I'm not sure why I haven't officially made a big deal about it on the ol' blog. Probably because a lot of my reasons for moving are really personal and I'm not really ready to broadcast them on the world wide web quite so publicly as a public blog. And partly because everyone I know knows that I'm moving.

I got the job back at the beginning of February after a fairly long and involved process of joining two job search agencies, sending out over thirty different inquiries to schools all over the world, attending a job fair, receiving 4 very serious job offers, and finally settling on my new school (the name of which I prefer to keep mum simply for privacy sake). It was a remarkably stressful experience, and I'm glad it's done, for now. I guess I'll have a somewhat similar process the next time, but hopefully I'll know more people and have a wider network.
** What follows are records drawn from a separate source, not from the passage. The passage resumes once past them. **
Calculated properties

## quartz (silica) (No. 154), nearest-neighbor C_{Si}–O_{i} pair, charge 0, C1 symmetry, local vibrational mode: the highest of 5, in a phonon gap
PBEsol at r2SCAN's lattice results
remark: its lab check passed, but had no case like this
harmonic frequency: 1020 cm-1

## monoclinic hafnium oxide, nearest-neighbor In_{Hf}–N_{O} pair, charge +4, at a 3-fold site of O, C1 symmetry, local vibrational mode: the 2nd highest of 3, mainly a stretch of O-N
PBEsol at r2SCAN's lattice results
remark: its lab check passed, but had no case like this; the structure may be metastable in r2SCAN
harmonic frequency: 1156 cm-1

## clean Si(001)-2×1, band of the rock of SiH3 bonded to C (the higher in wavenumber of 2 such; 2 modes per cell) at the reacting site after the step SiH4(g) → SiH3* + H* (at the two atoms of one dimer (bare Si and bare C)), 2.4 nm² cell
r2SCAN+rVV10 results
remark: the structure has an imaginary mode, so may not be a minimum; the product may have lower forms
intensity-weighted harmonic frequency ΣI_iω_i/ΣI_i: 703 cm-1
harmonic freq. (deuterated, H → D): 622 cm-1

## α-Al2O3(0001) (hydroxylated, bridging OH: 15.3 nm⁻²), band of the O-H stretch of hydrogen-bonded OH bonded to two Al (the highest in wavenumber of 4 such; one mode per cell) at the reacting site before the step O-H* + O-MoF5* → (O)2MoF4* + HF (earlier: MoF6 binds at O-H and loses F as HF), cell area 1.4 nm²
r2SCAN+rVV10 results
remark: such values missed their lab check in r2SCAN+rVV10
harmonic vibrational frequency: 3826 cm-1
harmonic freq. (deuterated, H → D): 2787 cm-1

## otherwise H-terminated Ge(110), band of the antisymmetric Ge-H stretch of GeH3 bonded to Ge (2 modes per cell) at the reacting site before the step GeH3* → GeH* + H2(g) (at two bonded surface atoms (Ge-GeH3 and Ge-H)), cell area 1.4 nm²
rev-vdW-DF2 results
intensity-weighted harmonic frequency ΣI_iω_i/ΣI_i: 2072 cm-1

## 4H-SiC(0001) with each surface Si atom singly terminated by hydrogen, band of the bend of SiH bonded to three C (24 modes per cell), cell area 1.0 nm²
PBEsol results
intensity-weighted harmonic frequency ΣI_iω_i/ΣI_i: 724 cm-1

So, long story short, I'll be moving to China. I don't know the future of this blog. I have started a private, post-password protected blog over on Wordpress. Because internet freedoms are so limited in China, I don't even know if I'll be able to really access blogger or Wordpress when I get to China (though I will be subscribing to a VPN, and my school has a government-approved VPN, as well). If you know me, and don't already get my news update emails, email or message me with a request for the password (and to get my emails!). I'd love to get more followers!

Anyway, thought I'd just mention that I'm moving overseas again. It's kind of a big deal. I just haven't really made it a big deal.